Forest scents help UA researchers solve climate change mysteries at Biosphere 2
TUCSON, Ariz. (KOLD News 13) -Forests are Earth’s natural air purifier, but climate change is messing with this important tool for cleaning up our air.
University of Arizona researchers at Biosphere 2 think the solution may have something to do with how plants smell.
Dr. Joost van Haren has been studying how and why plants make compounds that create certain scents. He found they shift with conditions. Consider the smell of desert rain.
“Here in Arizona for instance, when it rains, you immediately smell Creosote - that is a chemical released by the plants in response to the rainfall,” van Haren said.
By forcing B2′s 30-acre “rainforest under glass” into an artificial drought for three months, the team could see - and smell - the effects of climate stress.
“What we found, during this drought, it shifts in time, when they’re producing these compounds and how much of these compounds they produce, as well as the kinds of compounds they produce” van Haren said.
The plants can even use the compounds to warn each other about predators, like insects.
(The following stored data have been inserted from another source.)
W3MoO12 (I4mm), at 9 GPa | mTASK (remark: doubtful) | me*: 0.27 m₀
CoPtFe6 (P-6m2) | EAM (force field) (remark: not the ground state) | volume: 12 Å^3/atom
sodium titanium disulfide (NaTiS2) (#164) | revTPSS | calculated energy band gap: 0.0 eV
indium digermanate (In2Ge2O7) (#12), at 9 GPa | hybrid DFT (HSE06) | calculated lowest direct bandgap: 4.355 eV | direction-averaged hole mass mh (harmonic mean): 1.732 m₀; vs measured: In2Ge2O7 (C2/m) at ambient pressure: band gap = 4.43 eV
MgTiAg4 (#65), +1.5% uniaxial strain along [100], other dimensions held | vdW-DF-cx | average DOS within approximately ±0.2 eV of the Fermi level: 0.505 states/eV per atom
Zn3SeTe2 (#21), +1.5% biaxial strain in the (001) plane | hybrid DFT (HSE06) | volume: 25 Å^3/atom
MoW3Te8 (P-1) | r²SCAN+D3(BJ) | ΔHf: -0.2 eV/atom
Mg5SSe4 (#71) | DFT-LDA | calculated energy band gap: 1.7 eV
Ni5Sn (#65) | DFT (PBEsol) | average DOS within approximately ±0.2 eV of the Fermi level: 1.408 states/eV per atom
CaPt2Au4 (#139), +1.2% uniaxial strain along [110] | DFT (r2SCAN) | a-axis lattice constant: 6.927 Å | c-axis lattice parameter: 5.437 Å | density ρ: 15.51 g/cm^3 | average nearest-neighbor distance: 2.790 Å | minimum first-shell distance around Pt: 2.719 Å | maximum distance from Pt to its first-shell neighbors: 2.857 Å
Ba2CdSeO6 (#225) | DFT (PBEsol) | calculated energy band gap: 0.0 eV
CoNi2Al3 (#123), on the lattice of CoNi2Ga3 | DFT (r2SCAN) | average nearest-neighbor distance: 2.479 Å | d_avg (Al site to first-shell neighbours): 2.564 Å
Sr2ZrPbO6 (Pmma) | TM | me*: 0.40 m₀
RhPdIn2 (Fm-3m) | vdW-DF-cx | average DOS within approximately ±0.2 eV of the Fermi level: 0.527 states/eV per atom | mean carrier speed at the Fermi energy: 6.619 10⁵ m/s
CaSnS2 (P4/nmm), started as P21/m | DFT (PBEsol) | polycrystalline shear modulus in the Voigt-Reuss-Hill approximation: 31.99 GPa | E_VRH: 81.49 GPa | elastic stiffness c11: 108.9 GPa | elastic stiffness c12: 55.37 GPa | elastic stiffness c13: 19.53 GPa
BaZn2Bi2 (#139), +1% uniaxial strain along [110] | DFT (r2SCAN) | average DOS within approximately ±0.2 eV of the Fermi level: 0.235 states/eV per atom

But most of these compounds can’t be detected with the human nose because they don’t build up enough in Earth’s atmosphere. So, Biosphere 2 laced tubing and sensors to collect data and measure reactions along the forest floor using hyper-sensitive devices.
This Southern Arizona rainforest is the perfect place to watch the response to this fabricated stress.
“You can control how much air is in here, how much water, what is the variable. You have control over whatever variables you want to test,” said Miranda Quiroz, a B2 tech and UA Environmental Science major.
All plants clean the air by taking in carbon dioxide and releasing oxygen. But, what if they can’t?
“If the leaves cannot fix any carbon any more because they are too stressed, they close their pores,” van Haren said. “That would be a problem, especially because these plants use some of these compounds the plants make actually help the plants to seed clouds.”
When an ecosystem is in drought, plants may use these compounds to drive the formation of clouds - and rain. If the healthy cycle breaks, a vicious one begins.
“One-third of rain in a rainforest, like in the tropical basin, is actually recycled water from the trees,” said von Haren, “If it needs to produce more of these compounds because it’s under stress or wants to seed its own clouds, then there’s less carbon left over for growth, which is the carbon that’s stored in its trunk.”
That’s bad news for humans. The carbon can stay in the trunk for hundreds of thousands of years, protecting our air. The team is also tracing the carbon dioxide to see how trees use it.
“When you cut the trees, they can’t put water back up into the atmosphere, which is still happening in the amazon basin this could become a runaway effect potentially,” said von Haren.
So, how do we keep this natural cleaning crew - and scents that come with them - flowing and healthy? The answer - may be under the dome.